Ben Udy, Capital Economics’ Australia & New Zealand economist, said home sales appear to have fully recovered from a nearly 22% fall in April to their lowest level since 1990, with estimated sales in June and July both above the average pace of sales in the six months prior to the outbreak. New listings recovered at a gradual pace in July and are still around 10% below their average over the six months preceding the outbreak.
“Lower supply should help limit the decline in prices in the near term. Indeed, auction clearance rates also picked-up in recent months, consistent with modest increases in house prices,” he said.
CoreLogic data shows the number of properties for sale has fallen a further 4.3% and is sitting 15.2% below this time last year. Lawless said increased demand driven by housing specific incentives from both federal and state governments, especially for first home buyers, have become more substantial.

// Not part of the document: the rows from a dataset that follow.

Estimated by a model fitted to DFT

Calculations on the Hf_La-Cl_i pair in hexagonal La2O3 (space group P-3m1) with estimated HSE06 yield an energy released by the reaction Hf_La(+1) + Cl_i(+2) → Hf_La–Cl_i(+3) of 0.32 eV.
With ML-predicted HSE06, we obtain for B occupying one Hf site paired with a vacancy on the Hf sublattice at nearest-neighbour distance in monoclinic HfO2 (space group P21/c) a binding energy when E_F lies at mid-gap of 0.41 eV.
With ML-estimated HSE06, we obtain for one C atom in place of a host O atom next to a single Fe atom replacing Zn in wurtzite ZnO a binding energy (attraction positive) for C_O(0) + Fe_Zn(+1) → C_O–Fe_Zn(+1) of 0.84 eV.
With ML-HSE06, we obtain for the nearest-neighbour pair of Ga occupying one Si site and substitutional Ga on the Si site in beta-Si3N4 a binding energy associated with Ga_Si(-1) + Ga_Si(0) → Ga_Si–Ga_Si(-1) of 0.23 eV.
Calculations on a complex of an In_Ge substitution and zinc on the germanium site in germanium with ML-HSE06 yield a binding energy when E_F lies at mid-gap of -0.64 eV.
With ML-estimated r2SCAN, we obtain for S_int in the +2 charge state in LaAlO3 (space group R-3c) (rhombohedral) a migration energy of 1.66 eV.
Calculations on the Pd interstitial [+2] in bulk 2H-WS2 with ML-estimated HSE06 yield an activation energy for migration of 1 eV.
With ML-estimated HSE06, we obtain for Ag on Ga's site next to a vacancy of O in crystalline InGaZnO4, with Ga and Zn ordered in rows (remark: shallow levels aren't counted) a E_C − ε(+1/0) of 2.23 eV.
With ML-predicted HSE06, we obtain for Ta on the Cd site beside I replacing a Te atom in zinc-blende CdTe a neutral binding energy of -0.2 eV.
Calculations on Ta(i) carrying total charge +5 in 4H-SiC with surrogate HSE06 yield a migration barrier of 2.33 eV.
With ML-HSE06, we obtain for Sb at a Zr site beside Mg in place of one Zr atom in monoclinic ZrO2 a binding energy (positive if they attract) (Mg_Zr(-2) + Sb_Zr(+1) → Mg_Zr–Sb_Zr(-1)) of 0.56 eV.
Calculations on a chlorine atom occupying an oxygen site next to substitutional fluorine on the oxygen sublattice in periclase (MgO) with surrogate HSE06 yield a pair binding energy at total charge +2 of -0.3 eV.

However, Capital Economics expects auction clearance rates to fall again before long. Auction clearance rates in Melbourne fell from a high of 60% in June to around 45% one week ago as fears of renewed lockdown grew.
“What’s more, the recovery in activity has stalled or started to reverse in most capital cities. We therefore wouldn’t be surprised if housing activity in those states also started to weaken,” Udy said.
“We ultimately expect house prices to fall by 5 to 10%,” he added.
Weaker house prices will weigh on dwellings construction, limiting the recovery in economic activity and GDP growth. Dwelling approvals fell 4.9% in June to their lowest level since 2012.